1

I've seen in code a direct read into std::string where the contents are intended to be interpreted as a string as follows:

std::string note;
note.resize(n);
read( &note[0], n );

Assume that n is of a fixed size, as in a parsing scenario.

Are there are any issues with reading directly into a string? I have seen a lot of uses of ifstreams, but it seems excessive in this case.

Kara
  • 6,115
  • 16
  • 50
  • 57
Aaron Swan
  • 1,206
  • 1
  • 13
  • 20
  • It's basically the same as reading it into a `char` buffer. If you're sure your buffer is big enough there's nothing wrong with it. – Hatted Rooster Sep 07 '16 at 15:55
  • 3
    It really depends on the use case. If the data is not really a string then you may want to consider a `std::vector` so you do not "lie" to yourself. – NathanOliver Sep 07 '16 at 15:56
  • 2
    There is no such thing as *good practice*. There are techniques suitable to achieve a particular goal or not suitable for a specific set of reasons. Stop thinking about best practices, think like an engineer. – SergeyA Sep 07 '16 at 15:59
  • @SergeyA I understand what you mean. By good practice, I meant, in this scenario, are there specific reasons not to do this. – Aaron Swan Sep 07 '16 at 16:05
  • @NathanOliver Thank you. I've clarified for the intent of interpreting as a string. – Aaron Swan Sep 07 '16 at 16:07
  • @GillBates It looks like you're right in practice. I found the following link that says until c++11, a string wasn't defined to have contiguous storage, but in practice it does: http://stackoverflow.com/questions/1986966/does-s0-point-to-contiguous-characters-in-a-stdstring – Aaron Swan Sep 07 '16 at 21:22

2 Answers2

2

First, if it's a text file made by several lines, I find the std::string class not a good choice as a "container"; I would prefer just a std::vector<char>, or if you want to do some additional parsing and break the file into its single lines, a std::vector<std::string>.

I'd also pay attention to the encoding used by the file: is it UTF-8? Is it some other char-based encoding?

For example, if the file is UTF-16, reading it as a raw sequence of bytes into a std::string would be very misleading (and bug prone).

Moreover, it's important also to pay attention to the size of the file. If you have a gigantic text file (e.g. 5GB) and you are building a 32-bit Windows application, your code won't work (as 32-bit processes on Windows are limited to 2GB by default).
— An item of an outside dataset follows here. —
[-9.002, 6.213, 4.5], [-11.252, 1.58, 4.5], [-4.501, 6.213, 4.5], [-6.751, 1.58, 4.5], [0.0, 6.213, 4.5], [-2.25, 1.58, 4.5], [-8.969, 4.56, 6.591], [-11.281, 3.193, 6.853], [-4.461, 4.719, 6.722], [-6.654, 3.185, 6.83], [-0.01, 4.665, 6.606], [-2.26, 3.158, 6.848], [-0.171, 0.06, 8.601], [-4.224, -0.082, 8.874], [-8.993, 5.979, 8.74], [-11.192, 1.493, 9.214], [-6.612, 1.55, 9.176], [-2.192, 1.789, 9.313], [-13.005, 4.426, 10.256], [-8.866, 2.032, 10.874], [-4.274, 4.8, 11.111], [-8.691, 4.699, 11.013], [-1.532, 4.423, 11.956], [-6.186, 3.191, 12.1], [-12.218, 5.992, 12.28], [-12.203, 2.88, 12.265], [-6.369, 0.107, 12.47], [-8.101, 1.608, 12.722], [-0.533, 5.987, 13.26], [-0.515, 2.897, 13.263], [-7.204, 4.595, 13.495], [-9.527, 6.066, 13.684], [-11.319, 1.279, 13.562], [-3.249, 1.292, 13.787], [-11.335, 4.444, 13.662], [-5.019, 2.734, 13.807], [-9.634, 2.818, 13.893], [-3.585, 4.452, 13.878], [-1.725, 5.838, 13.891], [-1.722, 3.05, 13.873], [-7.869, 1.204, 14.079], [-5.003, -0.092, 14.054], [-8.093, 4.436, 14.422], [-13.517, 1.272, 14.83], [-11.028, 1.249, 14.955], [0.0, 4.441, 14.972], [-11.046, 4.441, 15.02], [-4.49, 2.828, 15.14], [-6.725, 2.81, 15.255], [-4.445, 6.068, 15.282], [-6.774, 6.059, 15.388], [-2.319, 2.877, 15.943], [-2.329, 6.003, 15.956], [-9.054, 4.396, 16.098], [-9.027, 1.296, 16.045], [-11.302, 2.821, 16.732], [-11.275, 6.036, 16.727], [-4.524, 4.413, 16.84], [-4.529, 1.301, 16.868], [-0.192, 2.854, 16.778], [-0.17, 6.019, 16.766], [-6.956, 4.413, 16.998], [-6.968, 1.296, 16.998], [-3.245, 2.85, 18.028], [-3.263, 6.023, 18.022], [-10.046, 4.406, 18.049], [-10.043, 1.288, 18.041], [-8.281, 2.849, 18.216], [-8.289, 6.01, 18.182], [-1.454, 4.443, 18.05], [-1.463, 1.272, 18.033], [-6.476, 1.273, 18.306], [-6.481, 4.418, 18.311], [-13.211, 2.839, 18.123], [-13.194, 6.029, 18.104], [-9.56, 1.284, 19.384], [-9.571, 4.398, 19.396], [-2.75, 2.86, 19.343], [-2.764, 6.018, 19.333], [-11.911, 1.312, 19.458], [-11.933, 4.412, 19.401], [-5.187, 2.853, 19.435], [-5.186, 6.016, 19.436], [-0.699, 2.853, 20.244], [-0.69, 6.035, 20.179], [-7.431, 4.441, 20.283], [-7.427, 1.254, 20.276]]}}], "notes_on_the_results": {"notes": ["in cells 1, 2 and 3 the two interfaces together are rich in the semiconductor's anions, as the search could choose among a face's endings and add atoms; a real contact with fewer to draw on could have another barrier", "the relaxation of cell 2 stopped before it had settled, so those values aren't a fully relaxed interface's", "at electron barriers under 0.14 eV the Fermi level is inside r²SCAN's own conduction band, whose electrons may hold the barrier up", "in 1 of its 3 cells the two crystals have mixed, so the interface isn't abrupt: the barrier there is that of the mixed layer found, and not of the contact's own crystal and face, and the interface energy includes the heat of that reaction, as far as this thin cell and short search let it go", "the search could add or remove atoms at the chemical potentials given, as if from a reservoir, and the interface energy includes what that gained; had the two crystals been their only source, with pure elements left over or the alloy's proportions shifted, the same cells would give 1.48 J/m², or less if those elements reacted in turn"]}, "run_times": ["structure search with the learned potential PET-MAD, 3 runs (123 to 170 atoms): 951 to 1,563 s each on 16 vCPUs (AMD EPYC).", "r²SCAN relaxation in our DFT code, 3 runs (123 to 170 atoms): 277 to 1,498 s each on 16 vCPUs (AMD EPYC, Intel Xeon).", "r²SCAN single point in our DFT code (123 atoms): 624 s on 16 vCPUs (AMD EPYC).", "r²SCAN single point in our DFT code, 2 runs (155 to 170 atoms): 214 to 525 s each on 16 vCPUs (AMD EPYC, Intel Xeon)."]}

In such cases, reading the file content in smaller chunks (or using memory-mapped file techniques with smaller "views" on the file) may be a better alternative.

Mr.C64
  • 41,637
  • 14
  • 86
  • 162
1

Look at it this way: “What's the worst that could happen?”

Are you obtaining a file from the local user? And if they supply a file that's too big, perhaps their machine will thrash, or even kill your program with an out-of-memory error?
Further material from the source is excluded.